→ **Excerpted passage**:
At other times, bogged down in yet another traffic jam along Spears Street or at the Mar Mikhael Church intersection, the city lies motionless around you like a massive, panting beast. You finally have time to take a closer look at your surroundings. Maybe you can pick up again, if only for a fleeting moment, the fragile thread that ties all of these disparate places together into one city: Dahiyeh, Ain el Remmaneh, Chiah, Badaro, Ras el Naba’, Basta, Bachoura, Monot, Downtown, Hamra.
All the while, the beast exhales its intoxicating fumes into your lungs, and you wonder how anyone manages to stay sane in the midst of this cacophony of car horns, roaring engines, and oppressive heat.
The first time I used ra’m arb’a, bus No. 4, was on a grey, rainy day in December, when I was trying to get to university in Hamra. I stood by the side of the road on the Tayouneh roundabout, paying close attention to the vehicles driving past. Various routes intersect at this roundabout, and I had to make sure to flag down a mini-van with large 4s displayed on its sides and windshield. I noticed one paused on the side of the road and rushed towards it, hoping to get a seat somewhere in the middle or even on the front bench (or better yet, in the driver’s compartment).
The only empty seat I could spot in the cramped van was all the way in the back. Half way through my stumble down the narrow aisle, the impatient cars behind us began to honk. Someone slammed the door shut, the driver stepped on the gas, and I was mercilessly catapulted onto the backseat.
No less intriguing than the city flashing past outside the van is the diversity of people gathered inside. As chaotic as the whole experience felt the first time around, I soon learned that the vans are in fact mobile microcosms of Lebanese society racing through the city – with all of the rules, expectations and meanings of the world outside. Gender, class, race, religion and age all play an important role in structuring the interior space of the van and the interactions that take place within it.

→ **How to complete this task**:
In the passage about riding bus No. 4, at which roundabout did the narrator stand waiting by the side of the road on that first trip?

→ **Extracted records**:
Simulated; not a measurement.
{"formula": "Ca3Ga3TaSi2O14", "space_group": "P321", "property": "relaxed structure and ground state", "method": {"name": "rVV10", "program": "VASP 6.6.1", "in_general": "The crystal is relaxed with density functional theory in VASP, a plane-wave PAW code, using rVV10, a nonlocal van der Waals functional, with spin. DFT starts from a learned potential's guess (PET-MAD or PET-OMat) where that lies near the starting structure, and from the starting structure too where the guess goes far. A few collinear magnetic orders are tried wherever a moment survives, and the relaxation keeps the starting symmetry unless such an order lowers it. All this is at 0 K, for perfectly ordered crystals, without zero-point energy, spin–orbit coupling or a Hubbard U. VASP gives the energies, forces and stresses, and our own optimiser moves the atoms and the cell, with the stress corrected for the finite cutoff."}, "structure": {"cell": {"a": 8.192, "c": 5.03}, "sites": [["Ca", "3e", 0.4235, 0, 0], ["Ga", "3f", 0.7435, 0, 0.5], ["Ta", "1a", 0, 0, 0], ["Si", "2d", "1/3", "2/3", 0.5524], ["O", "2d", "1/3", "2/3", 0.2316], ["O", "6g", 0.0841, 0.2265, 0.2354], ["O", "6g", 0.1541, 0.6759, 0.6947]], "relaxed_in": "rVV10", "starting_structure": "a measured one from the Crystallography Open Database", "before_relaxation": {"space_group": "P321", "cell": {"a": 8.108, "c": 4.985}, "sites": [["Ca", "3e", 0.4241, 0, 0], ["Ga", "3f", 0.7457, 0, 0.5], ["Ta", "1a", 0, 0, 0], ["Si", "2d", "1/3", "2/3", 0.5502], ["O", "2d", "1/3", "2/3", 0.2305], ["O", "6g", 0.0849, 0.225, 0.2367], ["O", "6g", 0.1572, 0.6806, 0.6871]]}}, "values": {"volume_Å3_per_atom": 12.71, "density_g_per_cm3": 4.49, "formation_energy_eV_per_atom": -2.803, "band_gap_eV": 3.77, "least_direct_gap_eV": 3.86, "magnetic_order": "none"}, "measured": ["Measured at an unlisted temperature: a = 8.108 Å and c = 4.985 Å (Zeitschrift für Kristallographie - New Crystal Structures 218, 389, 2003; COD 8100499). The relaxed volume is 3.0% larger. In the measured cell, the relaxed fractional coordinates put every atom within 0.06 Å of its measured place."], "notes_on_the_results": {"notes": ["Relaxed Ca₃Ga₃TaSi₂O₁₄: space group P321, 23 atoms in the primitive cell, 12.71 Å³ per atom, 4.49 g/cm³", "Neighbours: Ca has 8 O (4 at 2.36 to 2.37 and 4 at 2.71 to 2.90 Å). Ga has 4 O (2 at 1.87 and 2 at 1.89 Å) [GaO₄ tetrahedron, angles 102 to 127°]. Ta has 6 O at 2.01 Å [TaO₆ octahedron, angles 83 to 101°]. Si has 4 O (1 at 1.61 and 3 at 1.67 Å) [SiO₄ tetrahedron, angles 103 to 115°]. O1 has 1 Si at 1.61 Å and 3 Ca at 2.71 Å. O2 has 1 Ga at 1.87 Å, 1 Ta at 2.01 Å (Ga–O–Ta 115°) and 1 Ca at 2.36 Å. O3 has 1 Si at 1.67 Å, 1 Ga at 1.89 Å (Si–O–Ga 122°) and 2 Ca at 2.37 and 2.90 Å. The shortest Ga–Si distance is 3.11 Å, Ga–Ta 3.28 Å, Ca–Si 3.32 Å, Ca–Ta 3.47 Å, Ca–Ga 3.63 Å and Ga–Ga 3.64 Å.", "Formation energy: −2.803 eV per atom, from fcc Ca (space group Fm-3m), α-Ga (space group Cmce), bcc Ta (space group Im-3m), Si (space group Fd-3m) and O₂ molecules.", "Magnetism: no moments survive from a start with parallel spins.", "Band gap (rVV10): 3.77 eV, indirect, from a point near k = (0, 0, 0.33) to Γ. The least direct gap is 3.86 eV, at Γ. Here k is in the reciprocal axes of the conventional cell."]}, "run_times": {"this_calculation": ["The learned potential PET-MAD, first guess at the structure, which DFT may not use (23 atoms): 10 s on 4 vCPUs (AMD EPYC).", "VASP, rVV10 single point, 2 runs (23 atoms): 1.8 min (36 k-points, spin-polarised, light settings) and 1.9 min (72 k-points) on 32 vCPUs (AMD EPYC).", "The learned potential PET-OMat, finite-difference Hessian to precondition DFT's relaxation (23 atoms): 11 s on 4 vCPUs (AMD EPYC).", "VASP, rVV10 relaxation (23 atoms, 36 k-points, 3 steps): 4.7 min on 32 vCPUs (AMD EPYC).", "VASP, rVV10 single point with band energies (23 atoms, 36 k-points, bands at 71 k-points): 11 min on 32 vCPUs (Intel Xeon).", "Together these used 10 vCPU-hours."]}}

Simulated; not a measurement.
{"formula": "CuAl3Se5", "space_group": "P1", "property": "electric field gradients and quadrupole couplings", "method": {"name": "r²SCAN", "program": "dft", "known_error": "In our tests on 74 crystals, 83 quadrupole couplings of various elements lay typically 10% from the measured ones, and within 25% four times in five, though small ones can be far off."}, "notes": ["The gradients are for atoms at rest. Vzz is the tensor's principal value of largest size. A coupling is the size of eQVzz/h, for the isotope's tabulated quadrupole moment Q (Stone, IAEA, INDC(NDS)-0833, 2021). A site's number counts its element's sites in the structure's order.", "The remaining notes are on the crystal's structure and ground state.", "r²SCAN puts Cu's and Ag's filled d levels too high, so such a compound's gap is typically 0.6 to 1.1 eV too narrow, and can close."], "caution": "Some of these results are doubtful; see the notes after them.", "values": {"sites": {"Cu": {"Vzz_1e21_V_per_m2": 2.43, "asymmetry": 0.53, "Vzz_axis": "at 69° to its shortest bond (to Se)", "isotope": "63Cu", "quadrupole_coupling_size_MHz": 12.9, "highest_NQR_line_MHz": 6.77}, "Al1": {"Vzz_1e21_V_per_m2": -1.83, "asymmetry": 0.85, "isotope": "27Al", "quadrupole_coupling_size_MHz": 6.47, "highest_NQR_line_MHz": 1.75}, "Al2": {"Vzz_1e21_V_per_m2": 1.5, "asymmetry": 0.91, "isotope": "27Al", "quadrupole_coupling_size_MHz": 5.33, "highest_NQR_line_MHz": 1.43}, "Al3": {"Vzz_1e21_V_per_m2": 1.68, "asymmetry": 0.91, "isotope": "27Al", "quadrupole_coupling_size_MHz": 5.97, "highest_NQR_line_MHz": 1.6}, "Se1": {"Vzz_1e21_V_per_m2": -9.38, "asymmetry": 0.11}, "Se2": {"Vzz_1e21_V_per_m2": -16.8, "asymmetry": 0.49}, "Se3": {"Vzz_1e21_V_per_m2": -15.7, "asymmetry": 0.58}, "Se4": {"Vzz_1e21_V_per_m2": -16.9, "asymmetry": 0.05}, "Se5": {"Vzz_1e21_V_per_m2": -16.0, "asymmetry": 0.64}}}, "structure": {"cell": {"a": 5.534, "b": 6.728, "c": 6.799, "alpha": 79.7, "beta": 65.99, "gamma": 65.78}, "sites": [["Cu", "1a", 0, 0, 0], ["Al", "1a", 0.2342, 0.2025, 0.4084], ["Al", "1a", 0.6225, 0.5901, 0.1995], ["Al", "1a", 0.7956, 0.8021, 0.6193], ["Se", "1a", 0.1613, 0.9018, 0.3084], ["Se", "1a", 0.3631, 0.1087, 0.713], ["Se", "1a", 0.5522, 0.3072, 0.0952], ["Se", "1a", 0.7592, 0.4923, 0.5127], ["Se", "1a", 0.97, 0.6861, 0.9027]], "relaxed_in": "r²SCAN", "starting_structure": "a guess, made by putting other elements into another crystal's structure, and relaxing or resizing it with learned potentials"}, "ground_state": {"method": "r²SCAN", "program": "dft", "energy_above_hull_meV_per_atom": 2, "magnetic_order": "none"}, "notes_on_the_results": {"notes": ["By Löwdin's projections, Cu's d orbitals hold 9.85 electrons, and dxy + dx²−y² − (dxz + dyz)/2 − dz² is 0.00, with z along the axis of Vzz. These counts move charge from anions to cations, so they compare only between sites with like neighbours, and to about 0.03 electron. A positive imbalance makes Vzz more positive, but uneven p orbitals, which aren't counted, often outweigh it.", "Where the asymmetry is near 1, Vzz's sign and axis say little."]}, "run_times": {"this_property": ["r²SCAN single point with electric field gradients (9 atoms, 210 k-points): 13 s on 16 vCPUs (AMD EPYC).", "r²SCAN single point (9 atoms, 210 k-points): 20 s on 16 vCPUs (AMD EPYC).", "Together these used 8.8 vCPU-minutes."]}}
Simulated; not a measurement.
{"formula": "BiTiGeO6", "space_group": "P-31c", "property": "magnetic ground state among collinear orders", "method": {"name": "r²SCAN", "program": "dft", "known_error": "On oxides and halides that come out as metals without a U in our tests, it told rightly whether a magnet has a net moment or is an antiferromagnet in 25 of 44, and gave moments to 32 of 38 that have no magnetic order. Its competing phases and elements may have used any of our builds. Put on one zero, their energies agreed within 0.13 meV per atom in nine of ten, but about one magnetic run in fifty ended in another state."}, "notes": ["The values leave out spin–orbit coupling."], "values": {"magnetic_order": "none", "kind_of_order_is_decided_in_this_method": true, "net_moment_μB_per_formula_unit": 0.0}, "structure": {"cell": {"a": 5.072, "c": 9.393}, "sites": [["Bi", "2b", 0, 0, 0], ["Ti", "2c", "1/3", "2/3", 0.25], ["Ge", "2d", "2/3", "1/3", 0.25], ["O", "12i", 0.0097, 0.3707, 0.6397]], "relaxed_in": "r²SCAN", "starting_structure": "a calculated one from the Alexandria database"}, "ground_state": {"method": "r²SCAN", "program": "dft", "energy_above_hull_meV_per_atom": 85}, "notes_on_the_results": {"notes": ["No lower state came from starting with parallel spins."]}}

→ **Answer box**:
The Tayouneh roundabout.